Today Volterra is an industrial, agricultural and tourist centre, with many alabaster workshops. The Piazza dei Priori, market-place since 9C, is one of the most interesting medieval squares in Italy, surrounded by austere palaces: the Palazzo Vescovile, the Palazzo Pretorio with its incorporated Torre del Podestà, the apse of the Cathedral and, next to it, the Palazzo dei Priori, built in 1208-54. The Duomo is a Romanesque building (12C-13C). It is flanked on the left by the Chapel of the Addolorata on which leans a Quattrocento bell-tower. Inside a ciborium by Mino da Fiesole and frescoes by Benozzo Gozzoli. Facing the Cathedral is the Baptistry.
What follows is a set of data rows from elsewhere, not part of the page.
Output of a DFT surrogate for real and hypothetical materials (not simulated directly)

Q: What does ML-HSE06+SOC give for the junction between In0.375Al0.625As0.9375Sb0.0625 and In0.25Al0.75As0.3125P0.6875, (001) orientation, at the in-plane lattice constant of GaAs0.4375P0.5625 (remark: this method failed a lab check)?
A: The CBO (In0.25Al0.75As0.3125P0.6875 − In0.375Al0.625As0.9375Sb0.0625) is -0.1 eV.

Q: What does ML-HSE06+SOC give for the junction between Ga0.1875In0.8125As and Zn0.0625Mg0.9375Se0.5Te0.5, (001) orientation, at the in-plane lattice constant of ZnTe (remark: this method failed a lab check)?
A: The CBO (Zn0.0625Mg0.9375Se0.5Te0.5 − In0.8125Ga0.1875As) is 1.5 eV.

Q: What does ML-HSE06+SOC give for the junction between InP0.25As0.75 and Ga0.0625In0.9375As, (001) orientation, at the in-plane lattice constant of InP (remark: this method failed a lab check)?
A: The CBO (In0.9375Ga0.0625As − InAs0.75P0.25) is -0.1 eV.

Q: What does ML-HSE06+SOC give for the junction between In0.125Al0.8125Ga0.0625N and In0.1875Al0.375Ga0.4375N, (10−10) orientation, at the in-plane lattice constant of GaN (remark: this method failed a lab check)?
A: The CBO (In0.1875Al0.375Ga0.4375N − In0.125Al0.8125Ga0.0625N) is -0.6 eV.

Task: estimate the ML-HSE06+SOC result for the junction between In0.125Al0.5Ga0.375As and InP0.875As0.125, (001) orientation, at the in-plane lattice constant of In0.125Ga0.875As (remark: this method failed a lab check).
Answer: CBO (InAs0.125P0.875 − In0.125Al0.5Ga0.375As) -0.5 eV

Q: What does ML-HSE06+SOC give for the junction between Al0.9375Ga0.0625As0.375Sb0.625 and In0.5Al0.5P0.5Sb0.5, (110) orientation, at the in-plane lattice constant of InP (remark: this method failed a lab check)?
A: The CBO (In0.5Al0.5P0.5Sb0.5 − Al0.9375Ga0.0625As0.375Sb0.625) is 0.0 eV.

Q: What does ML-HSE06+SOC give for the junction between In0.625Ga0.375As0.375P0.625 and indium phosphide, (001) orientation, at the in-plane lattice constant of In0.75Ga0.25P (remark: this method failed a lab check)?
A: The CBO (InP − In0.625Ga0.375As0.375P0.625) is 0.0 eV.

Task: estimate the ML-HSE06+SOC result for the junction between In0.4375Ga0.5625As0.75P0.25 and Cd0.5Mg0.5S0.4375Se0.5625, (001) orientation, at the in-plane lattice constant of InP (remark: this method failed a lab check).
Answer: CBO (Cd0.5Mg0.5S0.4375Se0.5625 − In0.4375Ga0.5625As0.75P0.25) 0.4 eV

In the Quadrivium dei Buonparenti, of typical medieval inspiration, rise some characteristic Duecento Tower-Houses, one of which is the Buonparenti Tower-House, connected with Buonaguidi Tower along a bridge. In Piazza Inghirani is the Church of San Francesco; inside the Chapel della Croce di Giorno, a Gothic hall frescoed by Cenni di Francesco di Cenni (1410). In the Palazzo Solaini are housed the Pinacoteca and the Civic Museum. There collections of works by Florentine, Sienese and Voterran artists from the 14C-17C, including Domenico Ghirlandaio, Luca Signorelli, Rosso Fiorentino.
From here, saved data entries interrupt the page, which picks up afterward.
Approximate values from a learned model (not calculations):

formula; space group; method; electrical resistivity at 300 K [micro-ohm cm]
rhombohedral Ac2Y3Cr3W21; R-3m, No. 166; ML-DFT (r2SCAN); 50
hexagonal UCoGa; P-62m, No. 189; ML-PBEsol with spin–orbit coupling; 105
rhombohedral Ba19Th9Pd2Rh6; R-3m, No. 166; ML-DFT (PBEsol); 112
trigonal TmAgGe; P3m1, No. 156; ML-DFT (r2SCAN); 48
rhombohedral YMgIn10Ni4; R-3m, No. 166; ML-DFT (PBEsol); 15.8
trigonal HfZr2C3; P-3m1, No. 164; ML-DFT (r2SCAN); 15.2
CuSb2; Imm2; ML-PBEsol with spin–orbit coupling; 18.8
trigonal AlSn2Bi; P-3, No. 147; ML-DFT (r2SCAN); 29.2
orthorhombic Zr3BeB5; Imma, No. 74; ML-DFT (r2SCAN); 10.3
orthorhombic ZrTi4NbSiSnN2; Cmcm, No. 63; ML-DFT (r2SCAN); 54
rhombohedral ordered YIn0.5Ga0.5; R3m, No. 160; ML-DFT (r2SCAN); 57
trigonal Pt2AgZn2; P-3m1, No. 164; ML-DFT (PBEsol); 5.4
ZrNbZnNiGe4; C2; ML-DFT (r2SCAN); 42.8
orthorhombic YTi2N3; Immm, No. 71; ML-DFT (r2SCAN); 37.3
monoclinic Sr2Ca3MnIn18Rh2; C2/m, No. 12; ML-DFT (r2SCAN); 42.6
tetragonal HfNbN; P42/n, No. 86; ML-DFT (r2SCAN); 39.7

On the highest point of the city rises the grim Fortress, today a prison; at the end of the western ramparts we find the “Enrico Fiumi” Archaeological Park with the remains of an Etruscan-Roman acropolis. The “Mario Guarnacci” Etruscan Museum houses a collection of antiquities from prehistoric times to the Roman Imperial age, with sculptures (“The Shadow of the Evening”, an Etruscan votive bronze figurine of the 3C BC), a vast collection of Etruscan funerary urns in tufa, alabaster and terracotta (the superb “Urn of the Married Pair”, 1C BC) and a collection of coins. The typical Via Matteotti and the Via Porta dell’Arco which leads off from it, with many alabaster workshops, ends at the Arco Gateaway, once part of the Etruscan ramparts of the 4C-3C BC. Well worth a visit are the nearby Balze, an awe-inspiring series of precipices furrowed by gully erosion. Not far off is an Abbey, founded by the Camaldolensians in 1030. A few km away is a medieval hamlet, Montecatini Val di Cecina, with a 12C tower (all that remains of a fortress), the Palazzo Pretorio and a Romanesque-Gothic Parochial Church.